In contrast to the white woman, Tom as the constitutive black male Other, is understood as untrustworthy and incapable of speaking the truth (Lorenzini and Tazzioli, 2018). Although Tom appears knowledgeable, he is not powerful. This practice of secrecy, therefore, relies on racialised systems of knowledge, where black men have systematically been denied privilege to their white counterparts (Carby, 2007). While Malorie’s ‘purposeful silence’ does not suggest that her character, or the (white) directors and producers of the film, intentionally denied Tom power, through their whiteness, Bird Box helps to reproduce certain privileged (white) subject identities (Applebaum, 2011). Thus, through her whiteness, Malorie becomes trusted and knowledgeable. For Malorie, secrecy practices, such as silence and the production of ignorance, engage with hierarchical and racialised systems of knowledge to the oppression of the black Other.

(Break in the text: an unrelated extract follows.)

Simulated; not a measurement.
{"formula": "C13H12F3N5", "space_group": "P-1", "property": "relaxed structure and formation energy", "method": {"name": "r²SCAN+rVV10", "program": "dft", "known_error": "On molecular and organic crystals with hydrogen in our tests, none with a Hubbard U, it put 14 formation energies 0.1 eV per atom below their measured enthalpies, and made volumes 5% too small, on average. Its competing phases and elements may have used any of our builds. Put on one zero, their energies agreed within 0.13 meV per atom in nine of ten, but about one magnetic run in fifty ended in another state."}, "notes": ["The hull is built from a list of measured and predicted phases of these elements, in the same method. Most of those were relaxed by a learned potential and then loosely by DFT, which in a few left the potential's cell as it was.", "The formation energy leaves out zero-point energy, which matters with so much hydrogen.", "The cohesive energy is relative to free atoms, and not to free molecules.", "An organic compound can lie far above the hull and still keep, since its bonds change only over high barriers.", "The groups are judged by their atoms' distances, and leave out bonds to metals.", "A label such as C1 counts that element's sites, in the structure's order.", "The formation energy is relative to graphite, H₂ molecules, N₂ molecules and F₂ molecules.", "Our list of phases has no other structure of this formula, so none was compared.", "In a crystal of molecules, the gap in r²SCAN+rVV10 was typically 35 to 45% narrower than by G₀W₀ in our tests."], "structure": {"cell": {"a": 7.046, "b": 8.838, "c": 10.374, "alpha": 85.51, "beta": 77.98, "gamma": 88.29}, "sites": [["C", "2i", -0.0004, 0.3175, 0.0811], ["C", "2i", 0.0739, 0.1722, 0.9168], ["C", "2i", 0.1493, 0.685, 0.9893], ["C", "2i", 0.1881, 0.0661, 0.8266], ["C", "2i", 0.274, 0.4081, 0.6357], ["C", "2i", 0.2952, 0.8243, 0.5269], ["C", "2i", 0.3065, 0.1068, 0.1916], ["C", "2i", 0.3309, 0.1946, 0.0574], ["C", "2i", 0.3416, 0.4524, 0.7442], ["C", "2i", 0.3584, 0.6827, 0.3245], ["C", "2i", 0.3921, 0.3185, 0.5471], ["C", "2i", 0.4241, 0.7265, 0.4335], ["C", "2i", 0.4746, 0.5931, 0.2354], ["H", "2i", 0.105, 0.0398, 0.7541], ["H", "2i", 0.1314, 0.4449, 0.6217], ["H", "2i", 0.2048, 0.1658, 0.266], ["H", "2i", 0.2214, 0.9609, 0.8807], ["H", "2i", 0.2531, -0.0072, 0.1882], ["H", "2i", 0.2171, 0.7185, 0.3069], ["H", "2i", 0.3258, 0.1153, 0.7744], ["H", "2i", 0.3412, 0.2847, 0.4622], ["H", "2i", 0.3999, 0.3034, 0.058], ["H", "2i", 0.4216, 0.1328, -0.0203], ["H", "2i", 0.4452, 0.0978, 0.2224], ["H", "2i", 0.4243, 0.5586, 0.1507], ["N", "2i", 0.0458, 0.5937, 0.82], ["N", "2i", 0.1024, 0.7763, 0.092], ["N", "2i", 0.1444, 0.2256, 0.0201], ["N", "2i", 0.2255, 0.5442, 0.8344], ["N", "2i", 0.2943, 0.5961, 0.9349], ["F", "2i", 0.1066, 0.7875, 0.5442], ["F", "2i", 0.3048, 0.9734, 0.4842], ["F", "2i", 0.3405, 0.8144, 0.6473]], "relaxed_in": "r²SCAN+rVV10", "before_relaxation": {"source": "a measured one from the Crystallography Open Database", "space_group": "P-1", "cell": {"a": 7.188, "b": 9.088, "c": 10.682, "alpha": 88.99, "beta": 79.16, "gamma": 88.44}, "sites": [["C", "2i", 0.0003, 0.3206, 0.0835], ["C", "2i", 0.0844, 0.1716, 0.9243], ["C", "2i", 0.1373, 0.6864, 0.9899], ["C", "2i", 0.2024, 0.0649, 0.8374], ["C", "2i", 0.2859, 0.4053, 0.6435], ["C", "2i", 0.2857, 0.8159, 0.5101], ["C", "2i", 0.2974, 0.1382, 0.2013], ["C", "2i", 0.3226, 0.1975, 0.0729], ["C", "2i", 0.3443, 0.4517, 0.7517], ["C", "2i", 0.3607, 0.6773, 0.3099], ["C", "2i", 0.407, 0.3176, 0.5589], ["C", "2i", 0.416, 0.723, 0.4193], ["C", "2i", 0.4795, 0.5904, 0.224], ["H", "2i", 0.136, 0.0386, 0.7714], ["H", "2i", 0.1667, 0.4327, 0.6277], ["H", "2i", 0.226, 0.2076, 0.2593], ["H", "2i", 0.2273, 0.9783, 0.8848], ["H", "2i", 0.2304, 0.0477, 0.2059], ["H", "2i", 0.2419, 0.7055, 0.294], ["H", "2i", 0.32, 0.1091, 0.7999], ["H", "2i", 0.3683, 0.2854, 0.4859], ["H", "2i", 0.3923, 0.2879, 0.0689], ["H", "2i", 0.3986, 0.1281, 0.0155], ["H", "2i", 0.419, 0.1198, 0.2239], ["H", "2i", 0.4416, 0.5601, 0.1502], ["N", "2i", 0.0505, 0.5902, 0.8188], ["N", "2i", 0.0851, 0.7801, 0.0906], ["N", "2i", 0.1454, 0.2282, 0.0286], ["N", "2i", 0.2247, 0.5439, 0.8388], ["N", "2i", 0.2836, 0.5991, 0.9411], ["F", "2i", 0.1072, 0.7743, 0.5262], ["F", "2i", 0.2811, 0.9527, 0.4765], ["F", "2i", 0.3182, 0.811, 0.6261]]}}, "values": {"formation_energy_eV_per_atom": -0.208, "energy_above_hull_meV_per_atom": 320, "cohesive_energy_eV_per_atom": 4.9, "band_gap_eV": 2.85, "gap_is_direct": true, "least_direct_gap_eV": 2.85, "density_g_per_cm3": 1.56, "volume_Å3_per_atom": 9.54, "magnetic_order": "none", "covalent_groups_of_non_metals_per_formula_unit": {"C13H12F3N5": 1}, "dimensions_of_bonding": 0, "is_polar": false, "nearest_neighbours_Å": {"C–H": 1.08, "C–N": 1.32, "C–F": 1.35, "N–N": 1.35, "C–C": 1.38}, "neighbours": {"C1 and C3": "2 N at 1.32 to 1.37 Å and 1 C at 1.40 Å", "C2": "2 N at 1.33 and 1.39 Å and 1 C at 1.48 Å", "C4 and C7": "3 H at 1.09 Å and 1 C at 1.48 to 1.52 Å", "C5, C10, C11 and C13": "1 H at 1.08 Å and 2 C at 1.38 to 1.40 Å (C–C–C 119 to 120°)", "C6": "3 F (2 at 1.35 and 1 at 1.36 Å) and 1 C at 1.49 Å", "C8": "2 H at 1.09 Å (107° apart), 1 N at 1.46 Å and 1 C at 1.52 Å (N–C–C 111°)", "C9": "2 C at 1.40 Å and 1 N at 1.40 Å", "C12": "3 C (2 at 1.39 and 1 at 1.49 Å)", "H1, H2, H3, H4, H5, H6, H7, H8, H9, H10, H11 and H12": "1 C at 1.08 to 1.09 Å", "N1 and N5": "1 C at 1.32 to 1.33 Å and 1 N at 1.35 to 1.36 Å (C–N–N 100 to 102°)", "N2": "2 C at 1.33 and 1.37 Å (103° apart)", "N3": "3 C (1 at 1.37, 1 at 1.39 and 1 at 1.46 Å)", "N4": "2 N at 1.35 and 1.36 Å and 1 C at 1.40 Å", "F1, F2 and F3": "1 C at 1.35 to 1.36 Å"}, "lowest_mixture_of_other_formulas": [{"formula": "NH4F", "space_group": "P-43m", "share_of_atoms": 0.545, "formation_energy_eV_per_atom": -0.962, "structure_is_from": "our own calculations"}, {"formula": "C", "share_of_atoms": 0.394}, {"formula": "N2", "space_group": "P4_2/mnm", "share_of_atoms": 0.061, "formation_energy_eV_per_atom": -0.047, "structure_is_from": "the Materials Project"}], "energy_above_that_mixture_meV_per_atom": 320}, "measured": ["Measured at an unlisted temperature: a = 7.188 Å, b = 9.088 Å, c = 10.682 Å, α = 88.99°, β = 79.16° and γ = 88.44° (Journal of the Chemical Society, Perkin Transactions 1, 2002; COD 7204471). The relaxed volume is 8.1% smaller. In the measured cell, the relaxed fractional coordinates put the farthest atom 0.55 Å from its measured place. One C atom's 3 nearest F in the measured crystal lie at a mean of 1.31 Å, and in the relaxed one the same atoms lie at a mean of 1.35 Å. Either the calculation or the measurement may be at fault, since published coordinates are often much less sure than the cell."], "notes_on_the_results": {"notes": ["DFT reaches this structure both by itself and after a learned potential has taken the relaxation's first steps. No distortion of lower symmetry was looked for, except any that an order of spins or orbitals brings, so the crystal may be unstable against one.", "Its volume ends 8% smaller than in the measured structure from which it began. The calculation leaves out thermal and zero-point expansion.", "The strongest bonds, judged by their lengths, form separate C₁₃H₁₂N₅F₃ groups, and the shortest contact between those is H–N at 2.37 Å. Between atoms other than H it is F–F at 2.89 Å.", "The NH₄F in the mixture lies 11 meV per atom below a measured form, which is in space group P6_3mc (COD 2107259).", "No moments survive from a start with parallel spins.", "The band gap is direct, at the zone-boundary point k = (0.5, 0.5, 0.5). The valence bands are as high at the zone-boundary point k = (0, 0.5, 0), to within 0.01 eV. Here k is in the reciprocal axes of the conventional cell."]}, "run_times": {"relaxation_and_ground_state": ["The learned potential PET-MAD, first guess at the structure, which DFT may not use (66 atoms): 60 s on 4 vCPUs (AMD EPYC).", "r²SCAN+rVV10 single point, 2 runs (66 atoms, 18 k-points, spin-polarised): 10 to 11 s each on 16 vCPUs (AMD EPYC).", "r²SCAN+rVV10 relaxation, 5 runs (66 atoms): from 12 s (18 k-points, 2 steps) to 64 s (18 k-points, 15 steps) on 16 vCPUs (Intel Xeon), summing to 3.2 min.", "r²SCAN+rVV10 single point with band energies, 2 runs (66 atoms, 18 k-points): 9 s (bands at 15 k-points) and 54 s (bands at 82 k-points) on 16 vCPUs (Intel Xeon).", "Together these used 78 vCPU-minutes."]}}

In conclusion, secret practices, namely the role of silence and ignorance within Bird Box, help to conceptualise secrecy within a complex system of power and knowledge. For instance, Malorie justifies silence to protect the children, while also exercising silence to create spatial reflection between her identity as a survivor, a woman, and a mother. By using silence, Malorie can perform agency and challenge assumptions of women using silence in conflict societies as lacking a voice. However, Malorie also exercises power when performing silence through the production of ignorance as a (white) secret-keeper. Therefore, this analysis offers a deeper insight into how epistemic questions of secrecy are constructed in Netflix’s to date, most streamed film, Bird Box (Netflix, 2018). An intersectional insight into the film shows how dominant discourses of secrecy continue to privilege a white, masculine subject position within mainstream popular culture. This is important as popular culture can often inform and reinforce what we assume about hegemonic subject identities, for example, our knowledge about the Other within discourses on development (Fletcher, 2012). When recognising Bird Box’s mainstream success, further work is needed to fully understand the implications of secrecy and epistemology within mainstream productions like Bird Box. Further research might explore how silence (re)produces ignorance within children, and what this may mean for children in vulnerable subject positions in conflict or apocalyptic societies.